Parameters:epoch (int) – Epoch number starting from 0.
validate_one_epoch(epoch)[source]

Validate one epoch.

Parameters:epoch (int) – Epoch number starting from 0.
class nni.nas.pytorch.spos.SPOSSupernetTrainingMutator(model, flops_func=None, flops_lb=None, flops_ub=None, flops_bin_num=7, flops_sample_timeout=500)[source]

A random mutator with flops limit.

Parameters:
  • model (nn.Module) – PyTorch model.
  • flops_func (callable) – Callable that takes a candidate from sample_search and returns its candidate.
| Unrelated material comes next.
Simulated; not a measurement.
{"material": "amorphous SiO₂/largely crystalline HfO₂ with an oxide layer of 75% Sn and 25% Lu", "family": "dipole layers between amorphous silica and largely crystalline hafnia", "design": {"dopant": "Lu", "codopant": "Sn", "share": 75}, "added_cations_1e14_per_cm2": {"Lu": 1.81, "Sn": 5.44}, "method": "Learned potentials made this structure. NEP89 quenched the two films, and PET-MAD relaxed them, and then, with every mass set to 25 u, melted the middle of the stack at 5000 K, held it at 3200 K for 4.5 ps, cooled it to 1400 K in 9 ps and then to 100 K, and relaxed it. r²SCAN at 500 eV (PAW, Γ point, dipole correction) then relaxed it for up to 12 steps, towards 0.12 eV/Å. Atoms tagged 0 stayed where the potentials put them, and those tagged 2 moved as one body. The undoped stacks' and crystalline oxides' values were calculated beforehand in the DFT code, with the same PAW files. A threshold shift is the vacuum step of a blank, which is the same stack with a layer of HfO₂, less this stack's.", "check_against_measurements": "This method missed its check: for six elements, differences between mean shifts were 0.32 V off, where 0.25 was allowed and predicting no change gives 0.44. That supports a large change's direction, and not its size. The other quantities are unchecked. No measured shift was compared for Lu. No measured shift was compared for Sn.", "limits": "There is no silicon channel, gate metal or fixed charge, and the layer was put at the interface by hand. The potentials have no explicit long-range electrostatics. PET-MAD's energies favour large dipoles more than r²SCAN's do, so it probably exaggerates differences between layers. The slab's free faces can set its gap. The melt's height is fixed by an assumed volume for each oxide, which the added thickness mostly repeats.", "note": "This is one small glass. Its step scatters from glass to glass by 0.6 to 1.2 V, depending on the layer, so only the mean of many is a prediction. A state's shares are as the DFT code divides it among the atoms, and another division would give other shares.", "zero_of_the_shifts": "The blank only adds HfO₂ to HfO₂, which should shift nothing, yet its vacuum step lies 0.26 ± 0.05 V from that of the stack with no layer, for an unknown cause. So the zero of these shifts is unsure by about that much, and those from the blank were mostly more negative than the measured ones. This layer's mean shift is negative from the blank and positive from the stack with no layer, so the calculation doesn't show which way it moves a threshold.", "threshold_shift_of_all_cells_V": {"mean": -0.09, "standard_error": 0.071, "cells": 122, "mean_from_the_stack_with_no_layer": 0.162}, "r2SCAN": {"vacuum_step_hafnia_less_silica_eV": -2.194, "slab_gap_eV": 2.167, "highest_filled_state_shares": {"O": 0.96, "Si": 0.0, "Hf": 0.0, "Sn": 0.03, "Lu": 0.01}, "lowest_empty_state_shares": {"O": 0.51, "Si": 0.0, "Hf": 0.11, "Sn": 0.37, "Lu": 0.01}, "threshold_shift_V": 0.267, "largest_force_left_eV_per_angstrom": 0.097, "dopants": {"Lu": {"effective_coordination_number": 5.18, "oxygen_bond_angstrom": 2.195, "share_of_its_oxygens_on_Si": 0.09, "share_of_its_oxygens_on_Hf": 0.73}, "Sn": {"effective_coordination_number": 4.77, "oxygen_bond_angstrom": 2.017, "share_of_its_oxygens_on_Si": 0.24, "share_of_its_oxygens_on_Hf": 0.64}}, "Si_O_Si_bridges": 44, "oxygens_on_one_Si": 8, "O_O_bonds": 0}, "structure_from_the_learned_potentials": {"cell_angstrom": [10.5, 10.5, 29.0], "elements": "O O O O Si O O Si Si Si O O Si O O O O Si Si O O O O O Si Si O Si O O O O O Si Si Si O Si Si Si Si O O O O O O Si O O O O O O O O O O Si Si Si O O Si O O Si O O O Si O O O O O Hf O O Hf O O O O Hf O O O O O O O Hf O Hf O Hf O O Hf O O Hf Hf Hf Hf O Hf Hf O O Hf O O Hf O O O O O O Hf Hf O Hf O O O O O Hf Hf Hf O O Hf O Hf O O Hf O O O O O Sn Sn O Lu Sn O O O O O Sn Sn O O Lu O O O Sn O O", "tags": "10110100000110001001000101100101011111111000110110010101111011101001000121111222212212211111221112221112111221121212212121112112121222221221122211111111111111111111111", "positions_angstrom": [[2.189, 5.758, 10.242], [8.428, 9.501, 7.25], [1.17, 2.637, 9.465], [1.061, 6.21, 12.47], [6.46, 1.243, 5.773], [9.034, 2.658, 13.903], [7.334, 5.438, 5.49], [0.918, 10.482, 6.287], [5.293, 10.36, 8.018], [8.407, 6.592, 5.948], [3.147, 2.494, 5.856], [8.903, 5.474, 12.64], [7.165, 8.283, 11.027], [2.041, 4.934, 5.826], [6.105, 4.55, 7.74], [6.341, 0.931, 7.366], [4.993, 10.288, 9.6], [0.314, 2.493, 8.1], [7.405, 8.448, 7.945], [1.664, 10.224, 10.179], [0.814, 1.424, 7.01], [8.409, 8.034, 5.118], [5.873, 8.886, 7.556], [4.83, 5.186, 9.992], [0.693, 5.272, 6.694], [4.995, 10.416, 11.216], [5.507, 1.388, 11.629], [3.574, 0.929, 5.901], [9.287, 2.164, 8.493], [5.412, 2.742, 9.456], [3.861, 0.274, 7.377], [3.575, 10.144, 11.915], [2.281, 0.068, 5.389], [0.663, 9.473, 9.13], [0.506, 10.29, 14.47], [10.269, 5.363, 11.826], [3.011, 4.358, 12.509], [0.9, 6.403, 9.495], [9.044, 1.105, 9.714], [5.233, 5.907, 11.383], [2.032, 0.116, 11.728], [7.872, 6.982, 7.441], [10.147, 10.115, 5.339], [5.003, 0.852, 5.103], [7.459, 1.041, 9.982], [0.699, 7.982, 9.683], [0.218, 3.897, 7.359], [6.465, 2.212, 10.593], [1.901, 1.733, 11.803], [9.927, 5.966, 5.923], [1.153, 6.205, 7.922], [3.887, 6.686, 11.939], [7.592, 0.254, 5.113], [1.125, 10.062, 12.957], [3.555, 4.084, 7.867], [7.395, 3.298, 11.282], [6.097, 9.321, 11.732], [6.475, 6.856, 11.057], [0.701, 2.493, 11.035], [6.264, 4.364, 6.108], [2.517, 5.759, 11.846], [9.733, 10.193, 9.344], [10.092, 5.783, 10.244], [4.898, 4.13, 8.78], [0.354, 3.852, 11.775], [6.743, 2.852, 5.658], [3.355, 4.049, 6.241], [2.328, 9.718, 17.695], [0.94, 9.397, 7.491], [4.732, 4.597, 5.553], [8.635, 9.6, 5.64], [7.562, 8.593, 9.525], [4.558, 9.564, 22.081], [7.541, 1.551, 16.314], [8.596, 7.9, 20.278], [6.532, 0.097, 14.347], [3.771, 5.937, 16.392], [7.327, 0.818, 23.841], [2.029, 9.563, 21.875], [0.787, 2.565, 23.464], [7.327, 7.82, 23.853], [2.605, 2.523, 17.974], [7.327, 4.313, 23.847], [4.884, 4.319, 23.89], [1.69, 2.332, 19.819], [4.884, 7.813, 23.892], [4.562, 2.567, 22.076], [8.653, 4.481, 20.212], [0.65, 0.643, 19.653], [2.811, 7.649, 16.418], [0.881, 6.304, 18.023], [5.86, 7.43, 20.041], [6.032, 2.565, 23.47], [9.806, 9.564, 22.084], [9.896, 4.768, 18.263], [5.312, 10.394, 16.56], [4.64, 3.346, 18.704], [4.885, 0.817, 23.892], [7.278, 6.073, 21.892], [6.031, 9.564, 23.473], [8.305, 6.083, 17.932], [3.257, 4.096, 20.274], [9.426, 9.654, 19.445], [0.782, 6.065, 23.466], [7.577, 2.66, 19.677], [0.894, 8.336, 17.2], [5.206, 5.55, 15.084], [3.444, 7.815, 22.361], [6.026, 6.066, 23.473], [0.78, 4.215, 19.612], [9.635, 9.444, 17.45], [8.691, 7.817, 22.374], [7.957, 4.664, 15.263], [7.277, 9.566, 21.888], [2.24, 5.848, 19.631], [4.561, 6.067, 22.073], [10.139, 4.319, 23.894], [8.548, 0.908, 20.271], [2.08, 7.818, 23.839], [8.658, 3.147, 18.003], [9.807, 6.068, 22.08], [7.307, 6.149, 19.753], [2.317, 9.656, 19.759], [4.413, 9.612, 19.127], [3.447, 4.316, 22.358], [5.829, 1.861, 19.344], [7.415, 9.685, 18.635], [2.034, 2.568, 21.875], [3.158, 0.978, 20.313], [2.08, 4.312, 23.832], [2.053, 2.69, 16.017], [3.449, 0.815, 22.358], [8.695, 4.317, 22.373], [10.14, 0.816, 23.893], [9.81, 2.569, 22.08], [0.786, 9.563, 23.465], [3.638, 5.339, 18.247], [8.697, 0.816, 22.37], [2.08, 0.813, 23.829], [3.69, 2.224, 14.803], [5.618, 1.617, 15.48], [2.031, 6.072, 21.879], [10.138, 7.813, 23.897], [7.282, 2.571, 21.886], [1.053, 1.154, 15.221], [7.696, 8.192, 15.166], [4.373, 4.049, 13.915], [7.691, 3.96, 13.157], [8.447, 8.481, 12.002], [7.68, 9.949, 16.517], [6.129, 9.339, 20.053], [2.718, 4.53, 15.405], [9.369, 10.392, 14.46], [5.768, 4.945, 12.573], [0.807, 8.965, 15.336], [0.187, 3.66, 16.582], [4.196, 8.964, 17.222], [7.871, 9.45, 13.583], [6.214, 4.45, 19.369], [6.099, 2.959, 14.038], [7.062, 6.387, 16.02], [0.642, 8.572, 19.323], [5.364, 7.341, 17.019], [5.154, 3.127, 16.849], [8.869, 2.959, 15.842], [9.842, 1.597, 11.038], [2.965, 7.682, 20.206]]}, "structure_after_r2SCAN": {"cell_angstrom": [10.5, 10.5, 29.0], "elements": "O O O O Si O O Si Si Si O O Si O O O O Si Si O O O O O Si Si O Si O O O O O Si Si Si O Si Si Si Si O O O O O O Si O O O O O O O O O O Si Si Si O O Si O O Si O O O Si O O O O O Hf O O Hf O O O O Hf O O O O O O O Hf O Hf O Hf O O Hf O O Hf Hf Hf Hf O Hf Hf O O Hf O O Hf O O O O O O Hf Hf O Hf O O O O O Hf Hf Hf O O Hf O Hf O O Hf O O O O O Sn Sn O Lu Sn O O O O O Sn Sn O O Lu O O O Sn O O", "tags": "10110100000110001001000101100101011111111000110110010101111011101001000121111222212212211111221112221112111221121212212121112112121222221221122211111111111111111111111", "positions_angstrom": [[2.194, 5.777, 10.23], [8.428, 9.501, 7.25], [1.17, 2.634, 9.465], [1.068, 6.178, 12.472], [6.46, 1.243, 5.773], [8.997, 2.615, 13.849], [7.334, 5.438, 5.49], [0.918, 10.482, 6.287], [5.293, 10.36, 8.018], [8.407, 6.592, 5.948], [3.147, 2.494, 5.856], [8.906, 5.439, 12.625], [7.164, 8.252, 11.001], [2.041, 4.934, 5.826], [6.105, 4.55, 7.74], [6.341, 0.931, 7.366], [4.988, 10.265, 9.597], [0.314, 2.493, 8.1], [7.405, 8.448, 7.945], [1.685, 10.208, 10.142], [0.814, 1.424, 7.01], [8.409, 8.034, 5.118], [5.873, 8.886, 7.556], [4.811, 5.174, 9.996], [0.693, 5.272, 6.694], [4.986, 10.399, 11.206], [5.491, 1.375, 11.606], [3.574, 0.929, 5.901], [9.287, 2.164, 8.493], [5.393, 2.728, 9.438], [3.861, 0.274, 7.377], [3.571, 10.105, 11.91], [2.281, 0.068, 5.389], [0.655, 9.46, 9.119], [0.448, 10.248, 14.388], [10.279, 5.331, 11.823], [3.034, 4.332, 12.45], [0.893, 6.403, 9.49], [9.043, 1.1, 9.704], [5.218, 5.897, 11.377], [2.031, 0.092, 11.689], [7.872, 6.982, 7.441], [10.147, 10.115, 5.339], [5.003, 0.852, 5.103], [7.459, 1.024, 9.979], [0.66, 7.974, 9.688], [0.218, 3.897, 7.359], [6.45, 2.193, 10.561], [1.91, 1.706, 11.786], [9.927, 5.966, 5.923], [1.153, 6.205, 7.922], [3.88, 6.68, 11.946], [7.592, 0.254, 5.113], [1.084, 10.034, 12.89], [3.555, 4.084, 7.867], [7.369, 3.292, 11.244], [6.108, 9.308, 11.724], [6.454, 6.843, 11.028], [0.705, 2.473, 11.03], [6.264, 4.364, 6.108], [2.519, 5.746, 11.826], [9.733, 10.189, 9.344], [10.106, 5.742, 10.24], [4.898, 4.13, 8.78], [0.372, 3.823, 11.796], [6.743, 2.852, 5.658], [3.355, 4.049, 6.241], [2.318, 9.682, 17.601], [0.94, 9.397, 7.491], [4.732, 4.597, 5.553], [8.635, 9.6, 5.64], [7.576, 8.592, 9.519], [4.511, 9.553, 21.985], [7.489, 1.534, 16.262], [8.58, 7.866, 20.188], [6.5, 0.136, 14.221], [3.69, 5.903, 16.317], [7.28, 0.807, 23.745], [1.982, 9.551, 21.779], [0.74, 2.553, 23.367], [7.28, 7.809, 23.756], [2.542, 2.495, 17.881], [7.28, 4.302, 23.751], [4.837, 4.307, 23.793], [1.63, 2.31, 19.724], [4.837, 7.801, 23.796], [4.516, 2.555, 21.98], [8.611, 4.479, 20.12], [0.608, 0.618, 19.558], [2.793, 7.642, 16.312], [0.856, 6.275, 17.913], [5.847, 7.454, 19.979], [5.985, 2.554, 23.374], [9.759, 9.553, 21.988], [9.857, 4.752, 18.173], [5.327, 10.31, 16.457], [4.596, 3.274, 18.636], [4.838, 0.806, 23.796], [7.231, 6.062, 21.796], [5.984, 9.553, 23.377], [8.257, 6.061, 17.851], [3.208, 4.064, 20.189], [9.412, 9.629, 19.363], [0.735, 6.054, 23.37], [7.537, 2.639, 19.589], [0.87, 8.311, 17.101], [5.158, 5.5, 15.058], [3.397, 7.804, 22.265], [5.98, 6.054, 23.377], [0.737, 4.202, 19.522], [9.627, 9.425, 17.363], [8.644, 7.805, 22.278], [7.925, 4.632, 15.21], [7.23, 9.555, 21.792], [2.207, 5.816, 19.528], [4.514, 6.056, 21.977], [10.092, 4.307, 23.798], [8.513, 0.894, 20.182], [2.033, 7.807, 23.743], [8.654, 3.104, 17.934], [9.76, 6.057, 21.984], [7.244, 6.125, 19.655], [2.296, 9.638, 19.654], [4.39, 9.603, 19.033], [3.4, 4.305, 22.262], [5.808, 1.798, 19.278], [7.414, 9.667, 18.544], [1.987, 2.556, 21.779], [3.118, 0.98, 20.206], [2.034, 4.301, 23.736], [1.99, 2.65, 15.928], [3.402, 0.804, 22.262], [8.648, 4.306, 22.277], [10.093, 0.805, 23.796], [9.763, 2.557, 21.984], [0.739, 9.551, 23.369], [3.588, 5.28, 18.159], [8.65, 0.805, 22.274], [2.033, 0.802, 23.733], [3.646, 2.184, 14.736], [5.573, 1.562, 15.398], [1.984, 6.06, 21.783], [10.091, 7.802, 23.8], [7.236, 2.56, 21.79], [0.988, 1.1, 15.162], [7.577, 8.177, 15.076], [4.357, 4.006, 13.873], [7.672, 3.937, 13.108], [8.44, 8.424, 11.986], [7.696, 9.934, 16.42], [6.106, 9.362, 19.943], [2.664, 4.488, 15.329], [9.306, 10.332, 14.402], [5.766, 4.953, 12.576], [0.766, 8.92, 15.243], [0.145, 3.643, 16.494], [4.19, 8.918, 17.134], [7.793, 9.43, 13.503], [6.166, 4.405, 19.283], [6.072, 2.93, 13.992], [7.003, 6.355, 15.951], [0.624, 8.553, 19.227], [5.317, 7.267, 17.004], [5.106, 3.052, 16.799], [8.829, 2.928, 15.774], [9.842, 1.586, 11.034], [2.935, 7.658, 20.099]]}, "run_times": ["melt and quench of 2 cells with the learned potential PET-MAD, 64 runs (167 atoms): 2,305 to 6,877 s each on 4 vCPUs (AMD EPYC, Intel Xeon).", "r²SCAN relaxation, 128 runs (167 atoms): 154 to 1,148 s each on 16 vCPUs (AMD EPYC, Intel Xeon).", "HSE06 single point, 4 runs (167 atoms): 559 to 958 s each on 16 vCPUs (AMD EPYC, Intel Xeon)."]}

When flops_func is None, functions related to flops will be deactivated.
  • flops_lb (number) – Lower bound of flops.
  • flops_ub (number) – Upper bound of flops.
  • flops_bin_num (number) – Number of bins divided for the interval of flops to ensure the uniformity. Bigger number will be more uniform, but the sampling will be slower.
  • flops_sample_timeout (int) – Maximum number of attempts to sample before giving up and use a random candidate.
sample_final()[source]

Implement only to suffice the interface of Mutator.

Sample a candidate for training. When flops_func is not None, candidates will be sampled uniformly relative to flops.

Returns:
Return type:dict

Known Limitations

  • Block search only. Channel search is not supported yet.
  • Only GPU version is provided here.

Current Reproduction Results

Reproduction is still undergoing. Due to the gap between official release and original paper, we compare our current results with official repo (our run) and paper.

  • Evolution phase is almost aligned with official repo. Our evolution algorithm shows a converging trend and reaches ~65% accuracy at the end of search. Nevertheless, this result is not on par with paper. For details, please refer to this issue.
  • Retrain phase is not aligned. Our retraining code, which uses the architecture released by the authors, reaches 72.14% accuracy, still having a gap towards 73.61% by official release and 74.3% reported in original paper.